Waynesboro Council approves liquor license for Hoover House

November 04, 2004|by RICHARD F. BELISLE

WAYNESBORO, PA.- A request to transfer a liquor license from a Chambersburg, Pa., establishment to the new owners of the Hoover House on West Main Street was approved unanimously without comment Wednesday by the Waynesboro Borough Council.

The request was made by John and Barbara Persun, who bought the 92-year-old Waynesboro landmark earlier this year. The couple wants to turn the stately 15-room home at 227 W. Main St. into an upscale, 50-seat, period-style tavern and restaurant on the first floor and make living quarters for themselves on the two top floors, Barbara Persun said following Wednesday's meeting.
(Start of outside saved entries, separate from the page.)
First-principles data

Crystal; Symmetry; Theory; Bulk elastic modulus [GPa]; observed
SrBePF; P4/nmm; r²SCAN; 74; -
BiGaTe2; R3m; r²SCAN+rVV10; 25; -
Ra7Ca2Mn3V2O20; R-3m; r²SCAN+U; 91; -
FeGd3O6; No. 36; r²SCAN+U; 143; -
perovskite-type Rh3YB; No. 221; r²SCAN; 194; -
Hg4I7Br; No. 2; r²SCAN+rVV10; 15; -
AcNiSn; Pnma; r²SCAN; 63; -
NbTi7N8; No. 225; r²SCAN+rVV10; 306; -
LiCN5H2; No. 14; r²SCAN+rVV10; 30; -
Al2Y6SiS14; No. 143; r²SCAN; 67; -
half-Heusler RhThSb; -; r²SCAN; 120; -
Cr3In2O8; No. 12; r²SCAN+rVV10; 193; -
SnSc3Te2; No. 71; r²SCAN+rVV10; 67; -
Sn2Be2AsP3; No. 5; r²SCAN; 76; -
ZnCuAgSiTeS3; No. 1; r²SCAN; 67; -
Zn3TeSe2; No. 44; r²SCAN+rVV10; 62; -
Mn4FeGa; C2/m; r²SCAN; 99; -
YB; No. 166; r²SCAN+rVV10; 84; -
WRh4Zn3; P4/mmm; r²SCAN; 222; -
ReW2Ti; No. 216; r²SCAN; 285; -
Hg2TeS; R3m; r²SCAN+rVV10; 47; -
BaPb2O2Te; P21/m; r²SCAN+rVV10; 31; -
alpha-GeTe; R3m; r²SCAN+rVV10; 37; bulk modulus 36.7 GPa (resonant ultrasound spectroscopy at room temperature)
alpha-MoNiO4; -; r²SCAN; 142; -
In7ScN8; No. 8; r²SCAN; 141; -
Ir3Hf2Sc; No. 123; r²SCAN; 194; -
Al3Rh4Li; No. 139; r²SCAN; 188; -
MnLa16O16Se3S8; No. 42; r²SCAN; 84; -
YAgGe; P-62m; r²SCAN; 91; -
Zn3Pd5Sr4; No. 187; r²SCAN; 56; -
Ni4Bi3LaO12; No. 1; r²SCAN+U; 136; -
Al2CuAgO4; No. 187; r²SCAN; 181; -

Computed values

## Hf2ZrTaSe8, 2D slab, +1% uniaxial strain in its plane, at right angles to a shortest lattice vector
GGA-PBEsol results
lattice constant a: 3.628 Å
cell parameter along the b axis: 12.74 Å
⟨d_NN⟩: 2.624 Å
thickness t measured between outermost atomic centres: 3.223 Å
minimum distance from Ta to its nearest neighbors: 2.593 Å
distance from tantalum to the furthest atom in its first coordination sphere: 2.601 Å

First-principles data

ScLaSb (P4/nmm, #129)
functional: r2SCAN+rVV10
electric field gradient V<sub>zz</sub> at Sb: 4.14 ×10²¹ V/m²
EFG asymmetry (Sb): 0.00
Sb quadrupolar coupling constant C<sub>Q</sub> (absolute value): 54.3 MHz
highest-frequency Sb NQR line: 16.3 MHz

Au<sub>3</sub>BaAs (I4mm, #107)
functional: DFT (r2SCAN)
electric field gradient V<sub>zz</sub> at Ba: -2.00 ×10²¹ V/m²
EFG asymmetry (Ba): 0.00
Ba quadrupolar coupling constant C<sub>Q</sub> (absolute value): 11.4 MHz
highest-frequency Ba NQR line: 5.71 MHz
electric field gradient V<sub>zz</sub> at As: 7.35 ×10²¹ V/m²
EFG asymmetry (As): 0.00

Ti<sub>3</sub>ZnLa<sub>2</sub>O<sub>10</sub> (I-4m2, #119)
functional: DFT (r2SCAN)
electric field gradient V<sub>zz</sub> at La: -3.30 ×10²¹ V/m²
EFG asymmetry (La): 0.32
La quadrupolar coupling constant C<sub>Q</sub> (absolute value): 16.4 MHz
highest-frequency La NQR line: 3.49 MHz
electric field gradient V<sub>zz</sub> at Zn: 8.94 ×10²¹ V/m²
EFG asymmetry (Zn): 0.00

inverse spinel NiFe2O4 (Imma)
functional: r2SCAN+U
electric field gradient V<sub>zz</sub> at Ni: 1.38 ×10²¹ V/m²
EFG asymmetry (Ni): 0.16
Ni quadrupolar coupling constant C<sub>Q</sub> (absolute value): 5.40 MHz
highest-frequency Ni NQR line: 2.71 MHz

RhMg<sub>2</sub>Ca<sub>6</sub> (Fm-3m, #225)
functional: DFT (r2SCAN)
electric field gradient V<sub>zz</sub> at Ca: -2.00 ×10²¹ V/m²
EFG asymmetry (Ca): 0.00
Ca quadrupolar coupling constant C<sub>Q</sub> (absolute value): 1.97 MHz
highest-frequency Ca NQR line: 0.423 MHz
electric field gradient V<sub>zz</sub> at Mg: 0.00 ×10²¹ V/m²
electric field gradient V<sub>zz</sub> at Rh: 0.00 ×10²¹ V/m²

BaTaSe3 (P63/mmc)
functional: r2SCAN+rVV10
electric field gradient V<sub>zz</sub> at Ba: 1.08 ×10²¹ V/m²
EFG asymmetry (Ba): 0.00
Ba quadrupolar coupling constant C<sub>Q</sub> (absolute value): 6.17 MHz
highest-frequency Ba NQR line: 3.09 MHz
electric field gradient V<sub>zz</sub> at Ta: -29.3 ×10²¹ V/m²
EFG asymmetry (Ta): 0.00

ZrHfC (P3m1, #156)
functional: DFT (r2SCAN)
electric field gradient V<sub>zz</sub> at Hf: 4.02 ×10²¹ V/m²
EFG asymmetry (Hf): 0.00
Hf quadrupolar coupling constant C<sub>Q</sub> (absolute value): 328 MHz
highest-frequency Hf NQR line: 70.3 MHz
electric field gradient V<sub>zz</sub> at Zr: 0.98 ×10²¹ V/m²
EFG asymmetry (Zr): 0.00

CoSb<sub>3</sub>P<sub>6</sub>O<sub>24</sub> (P1, #1)
functional: r2SCAN+U
electric field gradient V<sub>zz</sub> at Co: 22.9 ×10²¹ V/m²
EFG asymmetry (Co): 0.07
Co quadrupolar coupling constant C<sub>Q</sub> (absolute value): 232 MHz
highest-frequency Co NQR line: 49.8 MHz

Computed values

DFT (r2SCAN) gives a Ga atom (bonded to 4 O; 2.78 Å from the defect) at an O vacancy (charge 0; the missing O was bonded to 3 In and 1 Ga; nearest metals In at 1.5 Å, In at 2.1 Å, In at 2.4 Å, Ga at 2.8 Å and In at 3.7 Å) in InGaZnO4 (amorphous, quench rate = 270 K/ps) (remark: not checked against measurements; a learned potential made the glass; with the core hole its sign may differ) a Ga 1s BE shift (initial state only) vs. mean Ga BE of the defect-free film of 0.43 eV and a ΔE_B(Ga 1s, initial state) with respect to the same site in the defect-free cell of -0.17 eV.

DFT results

We ran MACE-MPA-0 (machine-learned potential) on NiCuAl3 in P3m1 and found that its bulk modulus is 130 GPa. We ran PBEsol on YAuSi in P-62m and found that its bulk modulus is 115 GPa.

Ge3AsO4F3 (R3)
functional: r2SCAN
electron band mass: 1.46 m_0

La5P4S (110) in I4/mmm, slab thickness = 11.9 Å
functional: r2SCAN meta-GGA
work function Φ: 2.9 eV

CaRuP in P4/nmm, (101) surface, 10.4 Å film
functional: HSE12
remark: doubtful: the cells may differ in a second way, such as a distortion that only some of them made, so their differences needn't come from the stated change
work function Φ: 3.4 eV

Pd3Ni (100) in I4/mmm, slab thickness = 7.6 Å
functional: HSE03
work function Φ: 4.8 eV

BaFe2H6, slab model of the (10-11) surface, film thickness ~9 Å, plane indexed on the ordered lattice
functional: vdW-DF-cx
work function Φ: 3.4 eV

Mn2ZnC (11-20) in R3m, slab thickness = 7.0 Å
functional: HSE06 hybrid DFT
remark: doubtful
work function Φ: 4.0 eV

Ru2CoAl3 in P4/nmm, (100) surface, 4.1 Å film
functional: DFT (PBEsol)
work function Φ: 4.7 eV

Pt3Ag2 (10-11) in P-3m1, slab thickness = 9.4 Å
functional: HSE06 hybrid DFT
work function Φ: 4.8 eV

Pt3Ag7, slab model of the (110) surface, slab thickness ca. 9 Å, Miller indices {111} referred to the underlying cubic lattice
functional: HSE06 hybrid DFT
work function Φ: 4.8 eV

Ru3RhAl4 in P4/mmm, (110) surface, 4.2 Å film
functional: HSE06 hybrid DFT
work function Φ: 4.7 eV

PdAl4Si (110) in I41/amd, slab thickness = 4.2 Å
functional: DFT-LDA
work function Φ: 4.4 eV

Sc5Al3 (110) in P4/mmm, slab thickness = 11.0 Å
functional: DFT-LDA
work function Φ: 3.0 eV

HfTi2C (100) in Cmmm, slab thickness = 9.2 Å
functional: r2SCAN+SOC
work function Φ: 4.1 eV

Sc5GeS5 (010) in C2/m, slab thickness = 7.8 Å
functional: DFT-LDA
work function Φ: 4.1 eV

Ti3Mo2Pt (110) in P4/mmm, slab thickness = 4.4 Å
functional: HSE06 hybrid DFT
work function Φ: 4.4 eV

Li2CuSn2, slab model of the (001) surface, approx. thickness 10 Å, In instead of the outermost Li
functional: HSE06 hybrid DFT
work function Φ: 4.3 eV

NbWMo2 (100) in Immm, slab thickness = 7.9 Å
functional: r2SCAN meta-GGA
work function Φ: 4.0 eV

First-principles data

| Crystal | Symmetry | Theory | Calculated band gap [eV] |
|---|---|---|---|
| LiTlHgTe2 | No. 119 | HSEsol | 1.15 |
| K2NiF4-type barium orthostannate | - | DFT-HSE06 | 4.45 |
| LaMg3As3 | No. 148 | DFT-r2SCAN | 1.46 |
| RbReF5 | No. 123 | DFT-r2SCAN | 2.10 |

DFT results

| formula | space group | case | theory | remark | result |
|---|---|---|---|---|---|
| VIrO5 | #15 | neutral Vac_Ir defect, 28 atoms/cell | r2SCAN+D3(BJ) | - | DOS near E_F (about ±0.4 eV) 0.313 states/eV per atom; spin polarization around the Fermi energy -17.35 %; total spin moment per cell 2.912 μ_B; largest atomic spin magnetic moment 0.737 μ_B |
| quaternary Heusler TiFeCoSn | - | neutral Sn_Co defect, 32 atoms/cell | GGA-PBEsol | - | DOS near E_F (about ±0.4 eV) 0.595 states/eV per atom; spin polarization around the Fermi energy 41.71 %; total spin moment per cell 9.002 μ_B; largest atomic spin magnetic moment 1.107 μ_B |
| CrCo3 | #123 | neutral V_Co defect (next to 8 Co and 4 Cr), 32 atoms/cell | GGA-PBEsol | - | DOS near E_F (about ±0.4 eV) 1.379 states/eV per atom; spin polarization around the Fermi energy -20.00 %; total spin moment per cell 24.37 μ_B; largest atomic spin magnetic moment 1.590 μ_B |
| ordered HfS0.75Se0.75Te0.5 | #8 | As_Se defect (site 2 of 3), site fraction 1/6 | OFR2 | - | DOS near E_F (about ±0.4 eV) 0.170 states/eV per atom |
| SrIrCuZn | #160 | neutral Ir_Zn defect, 32 atoms/cell | HSE | - | DOS near E_F (about ±0.4 eV) 0.362 states/eV per atom |
| TiNbV4 | F-43m | neutral V-on-Nb antisite, 24-atom cell | HSE | - | DOS near E_F (about ±0.4 eV) 1.378 states/eV per atom |
| Ta6Nb5 | C2/m | - | rev-vdW-DF2 | - | DOS near E_F (about ±0.4 eV) 1.354 states/eV per atom |
| SrPd6In6 | #12 | - | GGA-PBEsol | - | DOS near E_F (about ±0.4 eV) 0.477 states/eV per atom |
| La6AsP2Te3 | #2 | - | GGA-PBEsol | - | DOS near E_F (about ±0.4 eV) 0.414 states/eV per atom |
| Mg3Au2In4 | #12 | - | MS1 | - | DOS near E_F (about ±0.4 eV) 0.310 states/eV per atom |
| BaAg4As2 | #136 | Se_As defect, site fraction 1/8 | GGA-PBEsol | - | DOS near E_F (about ±0.4 eV) 0.249 states/eV per atom |
| Sc3CoAl3Sn2 | #157 | In_Al defect, site fraction 1/9 | r2SCAN+SOC | - | DOS near E_F (about ±0.4 eV) 0.422 states/eV per atom |
| CoPt3 | #139 | Fe_Co defect, site fraction 1/8 | vdW-DF2 | - | DOS near E_F (about ±0.4 eV) 1.299 states/eV per atom; spin polarization around the Fermi energy -22.65 %; total spin moment per cell 21.08 μ_B; largest atomic spin magnetic moment 2.880 μ_B |
| WPt5 | #65 | neutral V_Pt defect (site 1 of 3), 36 atoms/cell | r²SCAN | - | DOS near E_F (about ±0.4 eV) 0.784 states/eV per atom |
| CaCu2Sb2O4Se2 | C2/m | - | HSE06+D3(BJ) | - | DOS near E_F (about ±0.4 eV) 0.250 states/eV per atom |
| Hf9Re4O3 | #194 | neutral N_i defect, 32 atoms/cell | r²SCAN | doubtful: a label or description may not fit the structure that was computed | DOS near E_F (about ±0.4 eV) 0.551 states/eV per atom |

* cubic ordered Sn₀.₅Si₂.₅N₄ (F-43m, #216): GGA-PBEsol calculated density 4.847 g/cc, average nearest-neighbor distance 1.856 Å, cell parameter a 7.983 Å, average distance from the Sn site to its 4 nearest neighbors 1.966 Å
* triclinic CuCoCl₃I (P1, #1): GGA-PBEsol calculated density 3.642 g/cc, average nearest-neighbor distance 2.243 Å, cell parameter a 5.579 Å, b 5.795 Å, length of lattice vector c 6.244 Å, average distance from the Co site to its 3 nearest neighbors 2.181 Å
* tetragonal Ba₂Ag₄CuGe₃ (P-4m2, #115): r²SCAN calculated density 7.230 g/cc, average nearest-neighbor distance 2.823 Å, cell parameter a 4.623 Å, length of lattice vector c 10.61 Å, mean first-shell distance ⟨R⟩ for the Ag site 2.661 Å
* tetragonal Al₄SnSiS₂ (I-4, #82): HSE calculated density 2.865 g/cc, average nearest-neighbor distance 2.444 Å, cell parameter a 5.669 Å, length of lattice vector c 11.50 Å, average distance from the S site to its 4 nearest neighbors 2.431 Å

r²SCAN+rVV10 predicts that LaLuTe3 in No. 70 has a net magnetic moment of 0.00 μB per atom.
r²SCAN+rVV10 gives BiCo3 in No. 14 a formation energy of 0.04 eV per atom.
r²SCAN+rVV10 gives FePd3Sb4Sc4 in No. 215 a density of 6.95 g/cm³, an energy above competing phases of 67 meV/atom, a cohesive energy of 4.83 eV/atom and a states at Fermi level of 0.15 per eV per atom.
r²SCAN gives InO4Zn2 in No. 10 a volume of 12.7 Å³ per atom.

- MoO3, atomically thin sheet, ε_biax = -2% in plane: r2SCAN height between the outermost atoms 6.440 Å, shortest distance from O to its first shell of neighbours 1.670 Å, longest distance from O to its first shell of neighbours 1.913 Å
- S3Br, sheet: PBE (remark: doubtful) height between the outermost atoms 5.863 Å, lattice constant a 11.00 Å, lattice constant b 13.76 Å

First-principles data

When a neutral phosphorus antisite on the gallium site (site 3 of 5) in AlGa5PSb5 in P1 (24-atom supercell, referenced to the pure elements) is calculated with HSE06 (remark: doubtful: it includes the strain energy of another functional's geometry), the defect formation energy is 2.25 eV.

We ran r2SCAN on the ZrHf2Sc8 (110) surface in P-1 (thickness t = 8.6 Å) and found that its E_surf is 1.56 J/m^2.

When a neutral tantalum monovacancy in ditantalum pentoxide (Ta2O5) in Cmcm (calculated in a cell of 42 atoms) is calculated with r2SCAN, the computed widest band gap in the vicinity of the Fermi level is 1.839 eV and the computed highest occupied to lowest unoccupied eigenvalue gap is 1.034 eV. As measured, undoped Ta2O5 (phase not stated) has a band gap of 3.9 eV.

When cobalt-site iron in Zn3Co2Hf3 in P31m (1/6 substitution) is calculated with r2SCAN, the energy of substitution is 0.79 eV.

We ran HSE06 on rhodium-site iridium in RhMnSi in Pnma (1/8 substitution) and found that its energy of substitution is 0.16 eV.

We ran PBEsol on Mg substituting for Al (site 3 of 3) in In2Ga2Al3N7 in Cm (1 in 6) (remark: doubtful: the moment doesn't fit the electron count, so bands are partly filled on this k-mesh) and found that its net spin magnetic moment per cell is 0.592 μ_B and its maximum spin magnetic moment on a single atom is 0.091 μ_B.

When a neutral sulfur antisite on the niobium site (13-fold site) in Nb5S2 in P-1 (28-atom host supercell, Nb-rich regime) is calculated with AM05 (remark: doubtful: it includes the strain energy of another functional's geometry), the defect formation energy is 2.44 eV.

We ran evGW0@r2SCAN on a neutral arsenic monovacancy in Al5P3As2 in C2 (calculated in a cell of 30 atoms) (remark: doubtful) and found that its computed widest band gap in the vicinity of the Fermi level is 0.986 eV.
Computed values

rock salt InAs (Fm3̄m), nitrogen-for-arsenic substitution, substituted fraction x = 1/16 by PBEsol -> average DOS within approximately ±0.4 eV of the Fermi level 0.451 states/eV per atom
GeSi₆C (Amm2) by r2SCAN+rVV10 -> average DOS within approximately ±0.4 eV of the Fermi level 0.098 states/eV per atom
Ti4Si3Ge (P2/m), As substituting for Si (site 1 of 3), 16.7% As by PBEsol -> average DOS within approximately ±0.4 eV of the Fermi level 0.625 states/eV per atom
AlLa₂Si (Amm2), neutral aluminum interstitial, 48-atom supercell by MS1 -> average DOS within approximately ±0.4 eV of the Fermi level 0.745 states/eV per atom
La₄PoTe₃ (Pm3̄m), neutral missing lanthanum atom (next to 2 Po and 4 Te), 32-atom supercell by LDA+SOC -> average DOS within approximately ±0.4 eV of the Fermi level 0.740 states/eV per atom
Sn₄ZnRh₂ (R3̄m) by PBEsol -> average DOS within approximately ±0.4 eV of the Fermi level 0.439 states/eV per atom
Cu₅AgNi (I4mm), neutral copper antisite on the silver site, 35-atom supercell by HSE06 -> average DOS within approximately ±0.4 eV of the Fermi level 0.290 states/eV per atom
Rh₂LaSrN₂ (P4̄m2) by LDA -> average DOS within approximately ±0.4 eV of the Fermi level 0.396 states/eV per atom
AlNbTiC (P3̄m1) by PBEsol -> average DOS within approximately ±0.4 eV of the Fermi level 0.347 states/eV per atom
rock-salt YSe (Fm-3m), S substituting for Se, 1 in 27 by LDA -> average DOS within approximately ±0.4 eV of the Fermi level 0.461 states/eV per atom
CaSrBa₂ (F4̄3m) by PBEsol -> average DOS within approximately ±0.4 eV of the Fermi level 1.407 states/eV per atom
InZnSc (P6₃mc), neutral missing scandium atom, 36-atom supercell by PBEsol -> average DOS within approximately ±0.4 eV of the Fermi level 0.495 states/eV per atom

Calculated properties

We ran GAM on a sheet of AgNCO in P21/m (1 layer) and found that its hole effective mass (harmonic mean over directions) is 1.204 m₀.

Q: What does r2SCAN+rVV10 give for wurtzite AlN with Ca on 8.33% of the cation sites and Ti on 8.33% of the cation sites ((0001) film at -3% biaxial strain, one quasi-random Al40Ca4Ti4N48 cell) (remark: not checked against measurements)?
A: The static permittivity perpendicular to c (at fixed strain) is 8.65 and the static permittivity along c (at fixed strain) is 10.78.

Q: What does HSE06 give for hexagonal wurtzite Al0.67Sc0.33N having Ca on 6.25% of its cation sites and compensating vacancies on 2.08% of its N sites (no applied stress, one SQS realization with cell contents Al29Sc16Ca3N47)?
A: The static permittivity perpendicular to c (at fixed strain) is 9.84 and the static permittivity along c (at fixed strain) is 13.87.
Calculated properties

Formula  Space group  System  Theory  Remark  Result
Cd2Zn2STe3  Pm  on the lattice of Hg2Zn2STe3  M06-SX  -  theoretical smallest direct gap 0.901 eV
W3V2Hf2  R-3m  -  SevenNet-0 (machine-learned potential)  -  bulk modulus 202 GPa
Ni2TiMg  Fm-3m  -  GGA-PBEsol  doubtful: two programs disagree under PBEsol  phonon-limited resistivity at 300 K 18 μΩ cm
AlZnAsS  R3m  -  PET-OMAD-S (machine-learned potential)  -  volume 21 Å³/atom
{"formula": "wurtzite AlN alloyed with Mg and Ge at 25% and 25% of the cation sites, respectively", "case": "zero stress, one Al24Mg12Ge12N48 special quasirandom structure (SQS), single-domain", "xc": "DFT-LDA", "remark": "not checked against measurements", "stiffness tensor element c11 [GPa]": 328, "stiffness tensor element c12 [GPa]": 126, "stiffness tensor element c13 [GPa]": 101, "stiffness tensor element c33 [GPa]": 319, "stiffness tensor element c44 [GPa]": 95}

The council held a public hearing on the Persuns' request on Oct. 20. Three area tavern owners were there to protest the license transfer.


Pennsylvania liquor laws allow one license per 3,000 residents.

The quotas were established in the 1930s following the repeal of Prohibition.

Several bar owners who attended the October hearing sat quietly through Wednesday's council meeting.

They said afterward that they felt there already were too many licensed establishments in the borough.

John Miller, owner of Pappy's Pub at 220 W. Main St., across from the Hoover House, said the bar owners are asking the Pennsylvania Liquor Control Board to hold a public hearing in Waynesboro on the Persuns' request.

The state board has the final say in license transfers.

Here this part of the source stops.